Springtime at the Wild Horse Sanctuary

The trail ride season opens with a clip-clop through the wildflowers.

IT'S NOT EVERY DAY... that a city dweller says the words "chaparral" or "woodland" or "burro" or "manzanita" or "buttercup." They can seem like storybooks terms, romantic and distant from our hustlebustle, consta-plugged-in-always lives. But, of course, such terms do exist, now, in our world, and while we may not find buttercups nor burros outside our building or at the end of the drive, we can get to know both during a weekend along a trail. Not just a trail but the trails near Shingletown, which is home to the Wild Horse Sanctuary. 

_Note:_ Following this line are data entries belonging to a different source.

Simulation summary

TiRh8 (I4/mmm), (110) surface / r2SCAN / work function 4.8 eV
Fe5Ga2B2 (iron gallium boride) (Cmce) / r²SCAN+DMFT at 600 K with a fixed double counting / magnetic-ion contribution to the states at the poorer edge of the DMFT gap (0 if there is no gap or a wide band sets it) 0.00 %
Fe2TiAl intermetallic (Fm-3m), (311) slab / r2SCAN / work function 3.8 eV
TiMoC2 (titanium molybdenum carbide) (R-3m) / the relaxation of a second structure type (r²SCAN) / DFT-calculated bandgap of the chalcopyrite phase 0.00 eV
ordered V3Sn0.5Si0.5 (Pm-3) / r2SCAN / formation energy -0.3 eV/atom
BrPZn2 (I-42d) / r2SCAN / V/N 23 Å3/atom
C6F8 (P21/c), (110) slab / r²SCAN+D4 / surface energy σ 0.1 J m⁻²
As2Ni5O12 (P-1), double counting: following, kelvin: 600 / r²SCAN+DMFT at 600 K, paramagnetic / largest long-lived local moment along one axis in paramagnetic DMFT 1.74 Bohr magnetons
Li2Mg3Si2 (lithium magnesium silicide) (R-3m), (01-15) slab / r2SCAN / work function 3.6 eV
MnFeP2 (manganese iron phosphide) (P21/m) / r2SCAN / formation energy -0.5 eV/atom
LiCl·H2O (Cmcm) / r²SCAN+rVV10 / bulk modulus B 32 GPa
Sc3P2 (scandium phosphide) (Pnma) / PBEsol / formation energy -1.3 eV/atom
MgCd2S3 (magnesium cadmium sulfide) (Cmc21), (010) slab / r2SCAN / surface energy σ 0.5 J m⁻²
Ca3Ni2 (C2/m) / r2SCAN / formation energy 0.0 eV/atom
Sr2Cu6P5 (strontium copper phosphide) (I4/mmm) / r2SCAN / V/N 16 Å3/atom; vs observed: volume = 16.06 Å³/atom (293 K, diffraction)
Ti2TaGe2 (titanium tantalum germanide) (P4/mbm) / r2SCAN / bulk modulus B 163 GPa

THE WILD HORSE SANCTUARY... was founded in 1978 to protect "America's wild horses and burros," ultimately becoming "a haven for these disappearing symbols of the American West." Not just home to two or three maned beauties but "nearly 300 rescued wild horses and burros," the preserve regularly welcomes equine enthusiasts and friends of natures for trail rides, fundraisers, and horsey-sweet events. The 2015 trail rides are just about to clip-clop for the season, starting on Saturday, April 25 and Sunday, April 26 for the annual wildflower ride. That's full-up, pardner, but not long after is the Work Ride, where riders will help with "trail maintenance." Several May and June rides are open and on the schedule, and a trio of rides in September and October, too. What's more beautiful, though? Seeing the "landscape of native grasses, manzanita, oaks, pines, creek, and lava rock" in the spring or early fall? We vote both.

OPEN HOUSE: If you want to get to know the Sanctuary apart from heading out onto the trail, mark August 15 down on your horse calendar. That's the open house, which includes a Parade of Mustangs, a barn dance, a barbecue, and loads of hoof-y happiness. Bonus: You're not all that far from Lassen Volcanic National Park, which is glorious, and mud-bubbly in spots, any time of year.